Start of Supplied text

Given an integer N, the task is to count all possible strings of length N consisting of vowels {a, e, i, o, u} that can be formed such that each string is sorted in lexicographical order.

Examples:

Input: N = 2
Output: 15
Explanation: The strings of length 2 which are sorted in lexicographical order are [“aa”, “ae”, “ai”, “ao”, “au”, “ee”, “ei”, “eo”, “eu”, “ii”, “io”, “iu”, “oo”, “ou”, “uu”].

Input: N = 1
Output: 5
Explanation: The strings of length 1 which are sorted in lexicographical order are [“a”, “e”, “i”, “o”, “u”].

Naive Approach: The simplest approach is to generate all possible strings of length N such that each string is sorted in lexicographical order. Print the count obtained after completing the steps. 

Recursive Approach: Keep track of the vowel added to the string so that the next vowel added to the string is always Lexicographically greater.

C++




// C++ program to illustrate Count of N-length strings
// consisting only of vowels sorted lexicographically
 
#include <iostream>
using namespace std;
// to keep the string in lexicographically sorted order use
// start index
// to add the vowels starting the from that index
int countstrings(int n, int start)

End of Supplied text

Exercises to complete —
[1] Using the text on counting sorted vowel strings, explain in one or two sentences why the code comments say to use a start index.
[2] Please list all the strings of length 2 beginning with "a" that appear in the text on counting sorted vowel strings.
[3] What output does the text on counting sorted vowel strings give for the input N = 2?

Start of Supplied material

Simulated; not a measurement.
{"formula": "Hf4InN", "space_group": "P2/m", "property": "electric field gradients and quadrupole couplings", "method": {"name": "r²SCAN", "program": "dft", "known_error": "In our tests on 74 crystals, 83 quadrupole couplings of various elements lay typically 10% from the measured ones, and within 25% four times in five, though small ones can be far off."}, "notes": ["The gradients are for atoms at rest. Vzz is the tensor's principal value of largest size. A coupling is the size of eQVzz/h, for the isotope's tabulated quadrupole moment Q (Stone, IAEA, INDC(NDS)-0833, 2021). A site's number counts its element's sites in the structure's order.", "Spin–orbit coupling is left out, which can move the gradients at and beside Hf and In. In our tests it moved some heavy elements' by next to nothing, and Bi's in Bi₂Se₃ by over half."], "caution": "Some of these results are doubtful; see the notes after them.", "structure": {"cell": {"a": 5.418, "b": 3.227, "c": 13.006, "beta": 98.61}, "sites": [["Hf", "1a", 0, 0, 0], ["Hf", "1e", 0.5, 0.5, 0], ["Hf", "2m", 0.1375, 0, 0.3981], ["Hf", "2m", 0.4442, 0, 0.2105], ["Hf", "2n", 0.0678, 0.5, 0.8041], ["In", "2n", 0.349, 0.5, 0.5997], ["N", "2m", 0.2896, 0, 0.8997]], "relaxed_in": "r²SCAN", "starting_structure": "a calculated one from the Alexandria database"}, "values": {"sites": {"Hf1": {"Vzz_1e21_V_per_m2": -21.8, "asymmetry": 0.49, "isotope": "177Hf", "quadrupole_coupling_size_MHz": 1778, "highest_NQR_line_MHz": 372}, "Hf2": {"Vzz_1e21_V_per_m2": 16.1, "asymmetry": 0.03, "isotope": "177Hf", "quadrupole_coupling_size_MHz": 1309, "highest_NQR_line_MHz": 280}, "Hf3": {"Vzz_1e21_V_per_m2": 14.8, "asymmetry": 0.3, "isotope": "177Hf", "quadrupole_coupling_size_MHz": 1209, "highest_NQR_line_MHz": 257}, "Hf4": {"Vzz_1e21_V_per_m2": -25.4, "asymmetry": 0.41, "isotope": "177Hf", "quadrupole_coupling_size_MHz": 2069, "highest_NQR_line_MHz": 436}, "Hf5": {"Vzz_1e21_V_per_m2": 21.2, "asymmetry": 0.03, "isotope": "177Hf", "quadrupole_coupling_size_MHz": 1726, "highest_NQR_line_MHz": 370}, "In": {"Vzz_1e21_V_per_m2": -8.9, "asymmetry": 0.84, "Vzz_axis": "at 44° to its shortest bond (to Hf)", "isotope": "115In", "quadrupole_coupling_size_MHz": 166, "highest_NQR_line_MHz": 26.0}, "N": {"Vzz_1e21_V_per_m2": -1.92, "asymmetry": 0.33, "isotope": "14N", "quadrupole_coupling_size_MHz": 0.947, "highest_NQR_line_MHz": 0.788}}}, "ground_state": {"method": "r²SCAN", "program": "dft", "energy_above_hull_meV_per_atom": 70, "magnetic_order": "none"}, "notes_on_the_results": {"notes": ["By Löwdin's projections, In's p orbital along the axis of Vzz holds 0.93 electrons, and the two across it 0.78 each on average. These counts move charge from anions to cations, so they compare only between sites with like neighbours, and to about 0.03 electron. In our tests an imbalance of under 0.2 electron followed the gradient poorly.", "At Hf1, Hf2, Hf3, Hf4, Hf5 and N, a coarser mesh of k-points may change the gradient by up to a quarter, or by 0.04 × 10²¹ V/m² where it is small.", "Where the asymmetry is near 1, Vzz's sign and axis say little."]}, "run_times": {"this_property": ["r²SCAN single point with electric field gradients, 2 runs (12 atoms): 24 s (420 k-points) and 49 s (800 k-points) on 16 vCPUs (AMD EPYC).", "r²SCAN single point (12 atoms, 420 k-points): 33 s on 16 vCPUs (AMD EPYC).", "Together these used 28 vCPU-minutes."]}}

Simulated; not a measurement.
{"formula": "SrNi2(PO4)2", "space_group": "R-3", "property": "Bader charges", "method": {"name": "r²SCAN+U (U = 2.4 eV on Ni), with Bader's analysis of the density", "program": "our DFT code", "known_error": "In our tests on over 100 crystals, our DFT code's and VASP's mean charges of an element differed by 0.01 e in the median, and by about 0.3 e at most, in perchlorates, where our DFT code's match a calculation with all the electrons."}, "notes": ["Sites are numbered by element in the order of the structure's list, and are given only where an element's atoms differ by 0.05 e or more.", "A Bader charge is not an oxidation state: in a salt it's usually smaller, and in an alloy it also counts how the atoms share the space.", "Our own script averages the atoms' charges, and gives any maximum of the density on a bond between two like atoms of a non-metal or metalloid to those atoms.", "The remaining notes are on the crystal's structure and ground state.", "In our tests on oxides of divalent Mn or Ni, the gap in r²SCAN with a U was mostly too narrow, by up to 1.8 eV.", "r²SCAN+U can choose the wrong magnetic order, or give one to a crystal that really has none."], "caution": "The crystal's structure or ground state is in some doubt; see the notes after the results.", "structure": {"cell": {"a": 4.778, "c": 22.12}, "sites": [["Sr", "3a", 0, 0, 0], ["Ni", "6c", 0, 0, 0.1698], ["P", "6c", 0, 0, 0.4219], ["O", "6c", 0, 0, 0.3537], ["O", "18f", 0.0127, 0.3146, 0.5551]], "relaxed_in": "r²SCAN+U (U = 2.4 eV on Ni)", "starting_structure": "a calculated one from the Open Quantum Materials Database"}, "values": {"mean_charges_e": {"Sr": 1.72, "Ni": 1.39, "P": 3.85, "O": -1.53}, "charges_of_unlike_sites_e": {"O1": -1.57, "O2": -1.51}, "mean_basin_volumes_Å3": {"Sr": 17.5, "Ni": 8.3, "P": 2.8, "O": 13.3}}, "ground_state": {"method": "r²SCAN+U", "program": "our DFT code", "energy_above_hull_meV_per_atom": 0, "magnetic_order": "antiferromagnetic"}, "notes_on_the_results": {"notes": ["The remaining notes are on the crystal's structure and ground state.", "In rougher runs, whose k-points may differ, another magnetic order lies only 0.3 meV per Ni above the one that is given, and has a gap in r²SCAN+U that is about 0.3 eV narrower."]}, "run_times": {"this_property": ["Our DFT code, r²SCAN+U single point with Bader charges (13 atoms, 256 k-points, spin-polarised): 22 s on 16 vCPUs (AMD EPYC)."]}}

End of Supplied material

Expected results —
[1] The start index is used to keep the string in lexicographically sorted order. Vowels are added starting from that index.

[2] "aa", "ae", "ai", "ao", "au"

[3] 15